The time has come for me to put my foot down and start writing again. I had so much free time when I was working as a Flight Attendant. I was able to write more because I was scheduled 12 to 15 days off a month which allowed me to put my fingers to the keyboard and create a multitude of comical antidotes and amusing stories. Those days are gone and I am back to being like the rest of the population - I work 5 days a week and can barely move on my two days off. It is SO unfair.
I need to set myself on a tighter schedule and stick to it. I need to exercise (my cholesterol is 241 which is high), I need to write, study Spanish, and read as much as possible. There is truly not enough time to do everything and I have started worrying about getting older, dying, and not being able to complete all the things I want to do in my life.
Yes - I know that I am only 38 but still...that is kinda old. I am not 30 anymore, or even 35, and I am two years away from 40. When 40 comes I have to have something to show for it? I can't be just another 40 year old that has nothing and lives paycheck to paycheck. I only have two years and I am sure that is not going to change in only 24 short months.
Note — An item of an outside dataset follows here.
0.7316], ["Zr", 0.6714, 0.232, 0.6272], ["O", 0.1225, 0.8356, 0.8415], ["O", 0.0757, 0.3852, 0.5246], ["Zr", 0.275, 0.742, 0.8391], ["Zr", 0.1642, 0.0121, 0.8331], ["Ti", 0.363, 0.3899, 0.9366], ["O", 0.2255, 0.1716, 0.7395], ["O", 0.8705, 0.8617, 0.9725], ["O", 0.2055, 0.7641, 0.5324], ["O", 0.4164, 0.1246, 0.8046], ["O", 0.6788, 0.9312, 0.8345], ["Ti", 0.4605, 0.6774, 0.9031], ["Ti", 0.3291, 0.9326, 0.9111], ["Zr", 0.1574, 0.3396, 0.5744], ["Zr", 0.4868, 0.76, 0.7464], ["O", 0.3532, 0.9091, 0.9726], ["O", 0.4709, 0.1209, 0.71], ["Ti", 0.5946, 0.4507, 0.8998], ["O", 0.46, 0.6409, 0.693], ["O", 0.3705, 0.7372, 0.6107], ["Zr", 0.1645, 0.5035, 0.6601], ["Ti", 0.643, 0.9412, 0.5858], ["O", 0.3613, 0.7152, 0.7848], ["Ti", 0.8827, 0.4227, 0.621], ["O", 0.1301, 0.3354, 0.6815], ["O", 0.7594, 0.7475, 0.9026], ["O", 0.0945, 0.0188, 0.5183], ["O", 0.4394, 0.3382, 0.7437], ["O", 0.1115, 0.1297, 0.9777], ["Zr", 0.7806, 0.8168, 0.7355], ["O", 0.1473, 0.6289, 0.8229], ["Ti", 0.552, 0.2429, 0.7208], ["O", 0.9257, 0.3088, 0.7355], ["Zr", 0.3498, 0.0136, 0.7323], ["O", 0.4752, 0.9233, 0.771], ["Zr", 0.4018, 0.2001, 0.8671], ["O", 0.2407, 0.5757, 0.7158], ["O", 0.512, 0.7402, 0.9511], ["O", 0.0348, 0.6092, 0.5032], ["O", 0.3258, 0.2967, 0.5987], ["Ti", 0.1386, 0.1843, 0.9202], ["O", 0.3576, 0.5966, 0.8605], ["O", 0.138, 0.3538, 0.7695], ["O", 0.5355, 0.2784, 0.5858], ["O", 0.9652, 0.4966, 0.7891], ["O", 0.012, 0.7265, 0.9439], ["O", 0.8577, 0.8123, 0.799], ["O", 0.9447, 0.8464, 0.496], ["O", 0.832, 0.4459, 0.6739], ["O", 0.8528, 0.4326, 0.4961], ["Zr", 0.2954, 0.284, 0.7822], ["Ti", 0.8813, 0.4596, 0.7305], ["Zr", 0.3877, 0.8925, 0.5679], ["O", 0.3248, 0.9232, 0.8458], ["O", 0.7695, 0.6768, 0.5268], ["O", 0.2203, 0.9645, 0.773], ["O", 0.811, 0.2973, 0.6027], ["O", 0.0162, 0.9982, 0.7957], ["O", 0.8114, 0.531, 0.5867], ["Ti", 0.3864, 0.5123, 0.7204], ["O", 0.2207, 0.9942, 0.6877], ["O", 0.2327, 0.5059, 0.5969], ["Ti", 0.9009, 0.5131, 0.8428], ["O", 0.9383, 0.8576, 0.7156], ["O", 0.6697, 0.0834, 0.6014], ["Ti", 0.4384, 0.3713, 0.6253], ["O", 0.1999, 0.0167, 0.9056], ["O", 0.7754, 0.87, 0.5884], ["Ti", 0.6313, 0.139, 0.9198], ["O", 0.3696, 0.0642, 0.5704], ["O", 0.712, 0.1864, 0.6888], ["O", 0.5817, 0.1816, 0.9727], ["O", 0.3869, 0.8534, 0.6981], ["Ti", 0.0161, 0.7085, 0.6962], ["O", 0.5061, 0.1354, 0.5101], ["O", 0.7568, 0.5933, 0.8244], ["O", 0.6439, 0.7452, 0.7782], ["O", 0.9421, 0.6731, 0.8594], ["O", 0.1015, 0.19, 0.5952], ["Ti", 0.7551, 0.5265, 0.5295], ["O", 0.5742, 0.6011, 0.8673]]}, "definitions": "The barrier for holes is the channel's valence edge less the insulator's, and that for electrons is the insulator's conduction edge less the channel's. By our own rule, the glass's valence edge passes over one filled level for every 20 anions, which in oxides usually puts it 0.2 to 0.7 eV under the highest, and with nitrogen can put it further. Its conduction edge passes over up to as many empty levels that are spread over fewer than ten atoms.", "run_times": ["r²SCAN and HSE06 on the channel's crystal in our DFT code (8 atoms): 322 s on 16 vCPUs (Intel Xeon).", "melt, quench and vibrations of the glass with PET-MAD, 6 runs (102 atoms): 2,194 to 2,391 s each on 4 vCPUs (AMD EPYC).", "r²SCAN relaxation of the glass in our DFT code, 6 runs (102 atoms): 197 to 499 s each on 16 vCPUs (AMD EPYC, Intel Xeon).", "levels of the glass in our DFT code, once with HSE06 and twice with dielectric-dependent PBE0, 6 runs (102 atoms): 235 to 351 s each on 16 vCPUs (AMD EPYC, Intel Xeon).", "melt and quench of the insulator on the channel with PET-MAD, 10 runs (238 atoms): 1,119 to 3,636 s each on 16 vCPUs (AMD EPYC).", "r²SCAN relaxation of the stack in our DFT code, 10 runs (238 atoms): 207 to 427 s each on 16 vCPUs (AMD EPYC, Intel Xeon)."]}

The first thing I am going to do is promise to write something in my journal EVERY DAY. Yes. I have probably said this about 5 times but I am sticking to it. Just pure raw words on paper. No worries about punctuation, sentence structure, or even if I make sense - which most of the time I don't - and get my thoughts out so that I can start processing them and getting my book of essays written. I don't even know if I will ever get that memoir written because every time I sit down to write I don't want to think about my childhood. Am I weak? Am I a pussy? I don't know but I just don't want to face it right now.